> Work to complete
Could you copy each line of the listing below that has the word "separately"?

> Input data
------------------------------------
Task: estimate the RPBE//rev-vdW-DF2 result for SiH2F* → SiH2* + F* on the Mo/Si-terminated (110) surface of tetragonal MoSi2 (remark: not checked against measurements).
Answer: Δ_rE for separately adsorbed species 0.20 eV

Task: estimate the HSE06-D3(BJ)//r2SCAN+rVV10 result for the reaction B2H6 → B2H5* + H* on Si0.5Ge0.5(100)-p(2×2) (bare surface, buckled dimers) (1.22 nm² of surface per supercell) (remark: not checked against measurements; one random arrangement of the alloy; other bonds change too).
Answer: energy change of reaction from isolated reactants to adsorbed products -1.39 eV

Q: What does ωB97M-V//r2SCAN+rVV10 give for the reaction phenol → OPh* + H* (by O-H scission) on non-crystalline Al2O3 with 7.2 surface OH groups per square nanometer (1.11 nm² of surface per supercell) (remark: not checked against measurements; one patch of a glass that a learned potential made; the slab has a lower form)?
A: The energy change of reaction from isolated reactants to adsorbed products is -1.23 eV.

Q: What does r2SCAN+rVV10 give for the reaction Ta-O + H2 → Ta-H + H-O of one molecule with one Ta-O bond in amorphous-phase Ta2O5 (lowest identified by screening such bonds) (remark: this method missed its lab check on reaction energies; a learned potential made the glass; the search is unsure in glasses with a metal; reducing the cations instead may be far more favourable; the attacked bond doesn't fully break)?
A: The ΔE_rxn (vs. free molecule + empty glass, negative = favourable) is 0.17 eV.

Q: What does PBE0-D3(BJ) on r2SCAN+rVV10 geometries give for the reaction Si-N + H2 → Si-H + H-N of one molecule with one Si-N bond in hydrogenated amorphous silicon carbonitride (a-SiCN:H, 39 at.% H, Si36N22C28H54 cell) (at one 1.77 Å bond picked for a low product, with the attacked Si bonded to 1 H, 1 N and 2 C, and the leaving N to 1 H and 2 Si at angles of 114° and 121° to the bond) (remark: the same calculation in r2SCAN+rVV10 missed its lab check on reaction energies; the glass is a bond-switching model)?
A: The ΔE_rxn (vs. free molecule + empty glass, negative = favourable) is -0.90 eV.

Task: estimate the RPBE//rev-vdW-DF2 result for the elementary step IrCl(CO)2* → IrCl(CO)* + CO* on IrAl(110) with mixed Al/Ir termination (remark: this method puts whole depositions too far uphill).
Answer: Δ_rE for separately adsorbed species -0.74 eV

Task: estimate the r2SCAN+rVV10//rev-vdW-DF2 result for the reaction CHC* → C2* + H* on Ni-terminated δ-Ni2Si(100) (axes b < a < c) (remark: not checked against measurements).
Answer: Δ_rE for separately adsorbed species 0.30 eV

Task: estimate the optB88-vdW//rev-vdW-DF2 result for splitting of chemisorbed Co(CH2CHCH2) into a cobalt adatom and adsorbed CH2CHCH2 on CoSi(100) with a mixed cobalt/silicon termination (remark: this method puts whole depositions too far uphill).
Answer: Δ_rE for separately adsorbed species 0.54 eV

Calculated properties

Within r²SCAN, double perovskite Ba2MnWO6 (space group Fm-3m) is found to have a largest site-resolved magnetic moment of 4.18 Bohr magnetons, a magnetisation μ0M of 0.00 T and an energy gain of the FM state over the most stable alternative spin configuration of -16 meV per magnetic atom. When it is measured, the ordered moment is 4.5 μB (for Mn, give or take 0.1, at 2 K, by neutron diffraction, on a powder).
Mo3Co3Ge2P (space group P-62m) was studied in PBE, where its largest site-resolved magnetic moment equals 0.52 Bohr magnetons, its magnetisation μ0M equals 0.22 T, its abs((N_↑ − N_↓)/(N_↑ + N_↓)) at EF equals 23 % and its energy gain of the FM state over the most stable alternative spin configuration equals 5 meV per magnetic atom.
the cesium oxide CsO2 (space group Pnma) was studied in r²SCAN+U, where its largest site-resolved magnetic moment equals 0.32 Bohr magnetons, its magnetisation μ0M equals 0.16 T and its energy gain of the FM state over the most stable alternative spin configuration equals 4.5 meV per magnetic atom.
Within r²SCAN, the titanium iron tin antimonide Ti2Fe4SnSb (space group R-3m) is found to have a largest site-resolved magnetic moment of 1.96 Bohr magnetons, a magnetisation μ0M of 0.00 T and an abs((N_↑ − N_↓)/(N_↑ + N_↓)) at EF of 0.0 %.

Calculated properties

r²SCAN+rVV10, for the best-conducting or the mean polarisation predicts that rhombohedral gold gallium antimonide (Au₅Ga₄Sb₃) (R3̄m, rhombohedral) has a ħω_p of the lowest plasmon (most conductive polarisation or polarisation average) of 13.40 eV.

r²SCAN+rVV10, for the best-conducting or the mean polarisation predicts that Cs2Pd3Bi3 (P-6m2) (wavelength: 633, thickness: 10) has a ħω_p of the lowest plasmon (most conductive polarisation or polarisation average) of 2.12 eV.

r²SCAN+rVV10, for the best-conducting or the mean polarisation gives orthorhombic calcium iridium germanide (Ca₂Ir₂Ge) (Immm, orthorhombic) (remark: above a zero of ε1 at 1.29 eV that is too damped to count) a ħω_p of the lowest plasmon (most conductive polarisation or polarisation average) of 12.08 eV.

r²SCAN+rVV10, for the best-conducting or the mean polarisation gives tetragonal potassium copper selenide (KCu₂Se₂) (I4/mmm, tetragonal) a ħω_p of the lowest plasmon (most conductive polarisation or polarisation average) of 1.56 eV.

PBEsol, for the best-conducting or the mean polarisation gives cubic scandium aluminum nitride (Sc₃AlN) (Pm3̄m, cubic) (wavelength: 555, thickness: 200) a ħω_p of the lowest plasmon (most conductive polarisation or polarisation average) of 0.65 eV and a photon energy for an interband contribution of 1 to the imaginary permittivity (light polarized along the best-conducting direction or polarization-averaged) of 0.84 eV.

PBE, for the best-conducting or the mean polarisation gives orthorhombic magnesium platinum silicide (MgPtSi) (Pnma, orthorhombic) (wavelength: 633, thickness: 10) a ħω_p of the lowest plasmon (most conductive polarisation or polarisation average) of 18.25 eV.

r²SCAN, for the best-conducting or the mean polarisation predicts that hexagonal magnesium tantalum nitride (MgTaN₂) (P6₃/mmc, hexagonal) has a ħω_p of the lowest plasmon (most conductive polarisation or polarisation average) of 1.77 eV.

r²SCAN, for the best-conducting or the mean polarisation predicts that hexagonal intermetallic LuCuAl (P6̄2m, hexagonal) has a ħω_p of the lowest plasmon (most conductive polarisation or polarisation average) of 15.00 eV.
------------------------------------
> Task answer
Answer: Δ_rE for separately adsorbed species 0.20 eV
Answer: Δ_rE for separately adsorbed species -0.74 eV
Answer: Δ_rE for separately adsorbed species 0.30 eV
Answer: Δ_rE for separately adsorbed species 0.54 eV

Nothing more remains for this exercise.